Unexpected value of floor() function in python

Question

import numpy
import math

x = numpy.roots([2,-2,(21 - 21**2)])
print x[0], math.floor(x[0])

The output is:

15.0 14.0 

and I expect

15.0 15.0

I don't expect any reason to have the floor equal to 14.0. Please explain!

Answer 1

I've used a function called fAlmostEqual before, based on numpy's allclose function:

import math

def fAlmostEqual(a, b, rtol=1.0000000000000001e-05, atol=1e-08):
    """Checks if the given floats are almost equal. Uses the algorithm
    from numpy.allclose."""
    return math.fabs(a - b) <= (atol + rtol * math.fabs(b))

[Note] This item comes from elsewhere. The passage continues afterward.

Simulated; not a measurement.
{"formula": "MgP", "space_group": "P4_2/mnm", "property": "infrared spectrum", "method": {"name": "r²SCAN, from the harmonic vibrations at Γ and the Born charges", "program": "dft", "known_error": "In our tests of r²SCAN on 200 measured infrared and Raman lines of 41 crystals, half of the frequencies were within 1.6% and nine in ten within 7%, soft ones worst, but no intensity was compared with a measurement."}, "notes": ["Only a few kinds of bond are examined in naming a mode's motion, so it may also stretch others.", "The lines are at their harmonic, transverse frequencies. Stability away from Γ wasn't calculated. Intensities are areas, averaged over directions and for a mole of the formula as it's written. A relative one has the largest as 100, and is null where symmetry forbids the line. Brackets give the direction of the field that is absorbed. Only the main shares of the kinetic energy are given."], "values": {"infrared_active_lines": 4, "strongest_line_cm-1": 324, "its_intensity_km_per_mol": 405, "total_intensity_km_per_mol": 720, "highest_polar_longitudinal_frequency_cm-1": 380, "lines": [{"frequency_cm-1": 137, "symmetry": "Eg", "relative_intensity": null, "raman_active": true, "kinetic_energy": "Mg 57%, P 43%"}, {"frequency_cm-1": 153, "symmetry": "Eu (⊥ c)", "relative_intensity": 4, "raman_active": false, "kinetic_energy": "P 69%, Mg 31%", "motion": "shifts P₂ groups"}, {"frequency_cm-1": 183, "symmetry": "B1g", "relative_intensity": null, "raman_active": true, "kinetic_energy": "P 55%, Mg 45%"}, {"frequency_cm-1": 213, "symmetry": "Eg", "relative_intensity": null, "raman_active": true, "kinetic_energy": "Mg 99%"}, {"frequency_cm-1": 230, "symmetry": "A1u", "relative_intensity": null, "raman_active": false, "kinetic_energy": "Mg 100%"}, {"frequency_cm-1": 255, "symmetry": "B1u", "relative_intensity": null, "raman_active": false, "kinetic_energy": "P 100%", "motion": "shifts P₂ groups"}, {"frequency_cm-1": 283, "symmetry": "Eu (⊥ c)", "relative_intensity": 11, "raman_active": false, "kinetic_energy": "Mg 82%, P 18%"}, {"frequency_cm-1": 301, "symmetry": "A2g", "relative_intensity": null, "raman_active": false, "kinetic_energy": "P 100%", "motion": "turns P₂ groups"}, {"frequency_cm-1": 315, "symmetry": "A2u (∥ c)", "relative_intensity": 63, "raman_active": false, "kinetic_energy": "Mg 56%, P 44%", "motion": "stretches Mg–P"}, {"frequency_cm-1": 316, "symmetry": "Eg", "relative_intensity": null, "raman_active": true, "kinetic_energy": "P 56%, Mg 44%", "motion": "turns P₂ groups"}, {"frequency_cm-1": 324, "symmetry": "Eu (⊥ c)", "relative_intensity": 100, "raman_active": false, "kinetic_energy": "P 57%, Mg 43%", "motion": "shifts P₂ groups"}, {"frequency_cm-1": 364, "symmetry": "B2g", "relative_intensity": null, "raman_active": true, "kinetic_energy": "Mg 87%"}, {"frequency_cm-1": 378, "symmetry": "B1g", "relative_intensity": null, "raman_active": true, "kinetic_energy": "Mg 55%, P 45%", "motion": "stretches Mg–P"}, {"frequency_cm-1": 437, "symmetry": "A1g", "relative_intensity": null, "raman_active": true, "kinetic_energy": "P 100%", "motion": "stretches P–P"}, {"frequency_cm-1": 447, "symmetry": "B2g", "relative_intensity": null, "raman_active": true, "kinetic_energy": "P 87%", "motion": "stretches P–P"}]}, "structure": {"cell": {"a": 5.305, "c": 6.412}, "sites": [["Mg", "4d", 0, 0.5, 0.25], ["P", "4f", 0.1488, 0.1488, 0]], "relaxed_in": "r²SCAN", "starting_structure": "a calculated one from the Alexandria database"}, "ground_state": {"method": "r²SCAN", "program": "dft", "energy_above_hull_meV_per_atom": 76, "magnetic_order": "none"}, "notes_on_the_results": {"notes": ["By symmetry, the optical modes are A1g + 2B1g + 2B2g + 3Eg, seen in Raman spectra alone; A2u + 3Eu, seen in infrared spectra alone; and A1u + A2g + B1u, seen in neither.", "The Born charges, as means over directions and each element's atoms, are 1.80 for Mg and −1.80 for P. A line's dipole needn't follow from the mean Born charges, since their principal values run from −2.33 to −1.18 for P.", "The remaining notes are on the crystal's structure and ground state.", "At its size, the gap in r²SCAN is typically 20 to 40% too narrow, by our tests, and can be under half the real one."]}, "run_times": {"this_property": ["r²SCAN DFPT Γ-point phonons, permittivity and Born charges with their ground state (8 atoms, 5×5×5 k-mesh, further k-points of its own for the field's response): 37 s on 16 vCPUs (Intel Xeon)."]}}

Creating a fuzzy floor function based on this:

def fuzzyFloor(v):
    """Returns the floor of the given number, unless it is equal to its
    ceiling (within floating point error)."""
    floor = math.floor(v)
    if fAlmostEqual(floor+1, v):
        return floor+1
    return floor

print fuzzyFloor(14.9999999999999)
print fuzzyFloor(15)
print fuzzyFloor(14.99)
print fuzzyFloor(14.5)

This prints:

15.0
15.0
14.0
14.0

Answer 2

Your code does not give the same thing for me:

>>> import numpy
>>> import math
>>>
>>> x = numpy.roots([2,-2,(21 - 21**2)])
>>> print x[0], math.floor(x[0])
15.0 15.0

However, there is a number 14 lurking here. It's one of the roots:

>>> print x
[ 15. -14.]

Answer 3

Floating-point numbers are only approximations of some value, and all computations might introduce rounding errors. Printing a floating point-number might also round the number to fewer digits. Try

print repr(x[0]), repr(math.floor(x[0]))

to make sure all digits are shown. I guess it will show something like 14.9999999999999.

Answer 4

It would seem that x[0] is ever so slightly less than 15 and so floor takes the value down to 14. The root finding algorithm is numerical rather than symbolic and floating point arithmetic is not exact.